Much of my empirical work uses proprietary data from firms. I’m fully aware of the problem this creates for science—my work is, by and large, not (easily) reproducible. There are some things I do to try to enhance the credibility of my work despite this limitation, which I’ll save for another blog post, but I have an idea that I want to try and I think other similarly situated researchers should try: ask the data provider to agree to some release date in the future—potentially far in the future.

Research: Can I release this data next year?

Lawyer: No way.

Research: How about 5 years?

Lawyer: No.

How about 15?

Lawyer: Hmm (thinks they might be around in 15 years). Still no.

How about 40 years from now?

Lawyer: (50 year old lawyer contemplates own mortality) Uh, sure, OK.

Given my age, I’m not likely to be the one to work with this 40 year old data, but I’m pretty sure there will be empirical economists in 40 years who might like to revisit some aspect of the data I’ve worked with, hopefully with much more sophisticated methods and theories.  

How could you actually make this happen? Well, obviously picking a storage medium that can stand the test of time could be challenging. I’ve heard good things about M-DISC and I’ve been burning 100 GB back-ups with a burner I bought. The discs supposedly can last for 1,000+ years.

The second part is the software and data. It’s too much of a burden to rewrite all your code in some future proof language and picking winners will be hard anyway. I think the most promising approach is to just use whatever you normally use, but save not just your code and data, but all the dependencies for the whole OS. In other words, use something like Docker image of the code and data needed to produce you paper, with a script that orchestrates the production of the paper from raw data to final PDF. I feel pretty confident that 50 years from now, some variant of linux will still be in use that can run—or easily run a virtual environment that mimics what we use today.
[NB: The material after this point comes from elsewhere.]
μC/cm²", "methods_and_checks": ["DFT, from structures that the learned potential PET-MAD proposed. Each semilocal functional has its own relaxations, and any other method is a single point on those of r²SCAN+rVV10. A film is a bulk cell, strained from its own composition's stress-free polar phase. The nearest checks against measurements follow, for r²SCAN+rVV10. The polarisation by the tetragonal route, against spontaneous ones inferred from Y-doped HfO2 films: 12% off on 3 values (mark 20%). This met our marks. That polarisation, against √3 times the remanent one of (111) HfO2 films with Ce, Y or Zr: 2.1 times as large on 5 values (mark 20%); the changes are 46% off; 2 of 2 go the right way. This missed our marks. A remanent value counts only the part of a film that is polar and switches."], "members": [{"member": "-3%", "note": "Its own record lists a doubt.", "r²SCAN+rVV10": 66.0, "r²SCAN": 67.0, "PBEsol": 66.3, "LDA": 67.0}, {"member": "-2%", "note": "Its own record lists a doubt.", "r²SCAN+rVV10": 66.7, "r²SCAN": 67.8, "PBEsol": 66.7, "LDA": 67.1}, {"member": "-1%", "r²SCAN+rVV10": 67.3, "r²SCAN": 68.4, "PBEsol": 67.2, "LDA": 67.2}, {"member": "0%", "r²SCAN+rVV10": 68.1, "r²SCAN": 69.3, "PBEsol": 67.7, "LDA": 67.4}, {"member": "1%", "r²SCAN+rVV10": 69.2, "r²SCAN": 70.6, "PBEsol": 68.7, "LDA": 67.9}, {"member": "2%", "r²SCAN+rVV10": 70.9, "r²SCAN": 72.8, "PBEsol": 70.3, "LDA": 68.8}, {"member": "3%", "r²SCAN+rVV10": 73.7, "r²SCAN": 76.4, "PBEsol": 73.0, "LDA": 70.4}], "agreement": {"margin": 0.3, "all methods": {"on_each_member's_sign": {"agree": 7, "disagree": 0}, "on_each_pair's_order": {"agree": 16, "disagree": 0, "too_close_to_tell": 5}}, "r²SCAN against r²SCAN+rVV10": {"on_each_member's_sign": {"agree": 7, "disagree": 0}, "on_each_pair's_order": {"agree": 21, "disagree": 0}, "mean_difference": 1.49, "mean_absolute_difference_as_percent_of_the_mean_size": 2.2, "mean_absolute_difference_in_changes_between_members_as_percent_of_their_mean_size": 21.0}, "PBEsol against r²SCAN+rVV10": {"on_each_member's_sign": {"agree": 7, "disagree": 0}, "on_each_pair's_order": {"agree": 21, "disagree": 0}, "mean_difference": -0.286, "mean_absolute_difference_as_percent_of_the_mean_size": 0.5, "mean_absolute_difference_in_changes_between_members_as_percent_of_their_mean_size": 13.8}, "LDA against r²SCAN+rVV10": {"on_each_member's_sign": {"agree": 7, "disagree": 0}, "on_each_pair's_order": {"agree": 16, "disagree": 0, "too_close_to_tell": 5}, "mean_difference": -0.871, "mean_absolute_difference_as_percent_of_the_mean_size": 1.8, "mean_absolute_difference_in_changes_between_members_as_percent_of_their_mean_size": 57.2}}}]}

In addition to the technical issue, there is also a social one, which is how do you get your data out there in 50 or 100 years? If the timeline is long but not too long, I think adding a section to your will with instructions to your executor could be sufficient. I’ve been working on a “research will” which is how I’d like my various projects wrapped up if I were to suddenly pass. If there were some time-related data releases, you could add sections to your will that assigned the data releasing to a young colleague or perhaps some institution that will be persistent (e.g., the head of the dept at your university). If the timeline is really long (say 100+ years), I don’t have a great answer, but perhaps a university library would be willing to take on this role. I’d be curious to hear other ideas on how to make sure your “time capsule” gets opened.